To get you started, just create a virtual environment to host your project, install
guikit
in there with pip install guikit
(see the installation
instructions for extra information on this) and then run:
python -m guikit init my_app -t .
This command will create in the target directory a package called my_app
with several
modules inside and a subpackage called extensions
in where to put your plugins (see
the secction about creating plugins).
- my_app
|- __init__.py
|- __main__.py
|- config.py
|- extensions
|- __init__.py
These files in reality contain very little code: they just import guikit
to create
the main window, the logger and give some default values to the few configuration
options. All you need to do now is to populate the extensions subpackage with the
plugins you need.
If you add the following setup.cfg
, setup.py
and pyproject.toml
files at the same level that
my_app
(you can read more about these two files in the setuptools
documentation):
# pyproject.toml
[build-system]
requires = ["setuptools", "wheel"]
build-backend = "setuptools.build_meta"
# setup.cfg
[metadata]
name = my_app
version = attr: my_app.VERSION
[options]
packages = find:
include_package_data = True
install_requires =
guikit
wxPython
# setup.py
# Only needed to install the tool in 'edit' mode
from setuptools import setup
setup()
Then you can install your new package in edit mode and see the magic happens:
pip install -e .
python -m my_app
The last line will launch your new application, opening its main window - altough with
nothing inside. If you are using conda
on MacOS, the last command should be:
pythonw -m my_app
The advanced way¶
The above option is the simplest and fastest one, but you will need to acept the design choices we have made in terms of layout of components and how to structure the code and extensions.

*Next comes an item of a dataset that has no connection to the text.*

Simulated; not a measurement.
{"formula": "Cs5Cr2S6", "space_group": "P1", "property": "magnetic ground state among collinear orders", "method": {"name": "r²SCAN+rVV10", "program": "dft", "known_error": "On insulators without a U in our tests, it told rightly whether a magnet has a net moment or is an antiferromagnet in 124 of 135, missed measured ordered moments by 0.4 μB on average, and gave an order to 9 of 22 that really have none. Its competing phases and elements may have used any of our builds. Put on one zero, their energies agreed within 0.13 meV per atom in nine of ten, but about one magnetic run in fifty ended in another state."}, "notes": ["The moments are spins alone, and a site's is that within a sphere whose radius is about 0.4 of its atom's shortest bond.", "A label such as Cr1 counts that element's sites, in the structure's order."], "caution": "Some of these results are doubtful; see the notes after them.", "values": {"magnetic_order": "ferrimagnetic", "kind_of_order_is_decided_in_this_method": true, "net_moment_μB_per_formula_unit": 2.0, "magnetisation_T": 0.053, "site_moments_μB": {"Cr1": 2.38, "Cr2": 2.06, "Cr3": 1.58, "Cr4": -2.39, "S4": -0.04, "S3": -0.04, "S1": 0.04, "S8": -0.03, "S12": -0.03, "S6": -0.07, "S2": -0.05}, "list_of_orders": [{"order": "parallel spins", "energy_meV_per_magnetic_atom": 0}, {"order": "spins opposed in none of the Cr–Cr pairs at 3.07 Å, none at 6.24 Å, all at 7.52 Å and all at 7.63 Å", "energy_meV_per_magnetic_atom": 1.1}, {"order": "spins opposed in none of the Cr–Cr pairs at 3.07 Å, all at 6.24 Å, half at 7.52 Å and half at 7.63 Å", "energy_meV_per_magnetic_atom": 1.2}, {"order": "spins opposed in none of the Cr–Cr pairs at 3.07 Å, none at 6.24 Å, all at 7.52 Å and none at 7.63 Å", "energy_meV_per_magnetic_atom": 2.5}, {"order": "the ground state's order (spins opposed in half of the Cr–Cr pairs at 3.07 Å, half at 6.24 Å, half at 7.52 Å and half at 7.63 Å)", "energy_meV_per_magnetic_atom": 31}, {"order": "spins opposed in all of the Cr–Cr pairs at 3.07 Å, all at 6.24 Å, none at 7.52 Å and all at 7.63 Å", "energy_meV_per_magnetic_atom": 43}]}, "structure": {"cell": {"a": 7.005, "b": 7.702, "c": 18.553, "alpha": 100.24, "beta": 90.03, "gamma": 117}, "sites": [["Cs", "1a", 0, 0, 0], ["Cs", "1a", 0.0098, 0.5789, 0.3006], ["Cs", "1a", 0.1261, 0.5787, 0.802], ["Cs", "1a", 0.3391, 0.2568, 0.2002], ["Cs", "1a", 0.4136, 0.8143, 0.0179], ["Cs", "1a", 0.4751, 0.2568, 0.7008], ["Cs", "1a", 0.5526, 0.0012, 0.4989], ["Cs", "1a", 0.7461, 0.9666, 0.2738], ["Cs", "1a", 0.7789, 0.9653, 0.7751], ["Cs", "1a", 0.9554, 0.8177, 0.5143], ["Cr", "1a", 0.1756, 0.4584, 0.5777], ["Cr", "1a", 0.3278, 0.3644, 0.4262], ["Cr", "1a", 0.5932, 0.3605, 0.9259], ["Cr", "1a", 0.8318, 0.4538, 0.0734], ["S", "1a", 0.0217, 0.7523, 0.1434], ["S", "1a", 0.0248, 0.3774, 0.4549], ["S", "1a", 0.2605, 0.0737, 0.3643], ["S", "1a", 0.282, 0.7581, 0.6444], ["S", "1a", 0.3692, 0.0723, 0.8652], ["S", "1a", 0.4701, 0.4286, 0.5429], ["S", "1a", 0.5034, 0.4196, 0.0389], ["S", "1a", 0.5215, 0.597, 0.3668], ["S", "1a", 0.6285, 0.5918, 0.8677], ["S", "1a", 0.8071, 0.2313, 0.1404], ["S", "1a", 0.9072, 0.3735, 0.9514], ["S", "1a", 0.978, 0.2302, 0.6412]], "relaxed_in": "r²SCAN+rVV10", "starting_structure": "a calculated one from the Alexandria database"}, "ground_state": {"method": "r²SCAN+rVV10", "program": "dft", "energy_above_hull_meV_per_atom": 36}, "notes_on_the_results": {"notes": ["By their coarse meshes of k-points, the list's energies can be several meV off.", "The crystal's relaxation moved far from the starting structure.", "The crystal's relaxation began in space group C2/c with 26 atoms in the primitive cell, and didn't keep that symmetry.", "Spins are opposed in all of the Cr3–Cr4 pairs at 3.00 Å and in none of the Cr1–Cr2 pairs at 3.09 Å.", "This is the lowest state found from 19 collinear starts. The list's distances and energies, per Cr, are from rougher runs with fewer k-points, on the structure relaxed from parallel spins. With the two compared states relaxed and with the full k-points, this state lies 5.6 meV per Cr below parallel spins. The list leaves out further states, from +2.8 up.", "This order ends lower than in the list, after a relaxation that shifts atoms by up to 0.47 Å.", "Calculated moments can open a gap as narrow as this crystal's in one that is really a metal, as r²SCAN's do in TaSe₂, though a real gap may also be wider."]}}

If you want to have the freedom of changing any of this and adapt it to your needs, just
download the lastest version of the code from
GitHub and use
guikit
source code itself as a template to create your own application. You
will want to remove some information from there, like the documentation, the skeleton
or some of the script options for initialising a repo, as above. And you
will need to adapt the metadata from setup.cfg
, and the secrets used in GitHub
Actions. But otherwise it should be a fully functional tool that, again, will save you
time.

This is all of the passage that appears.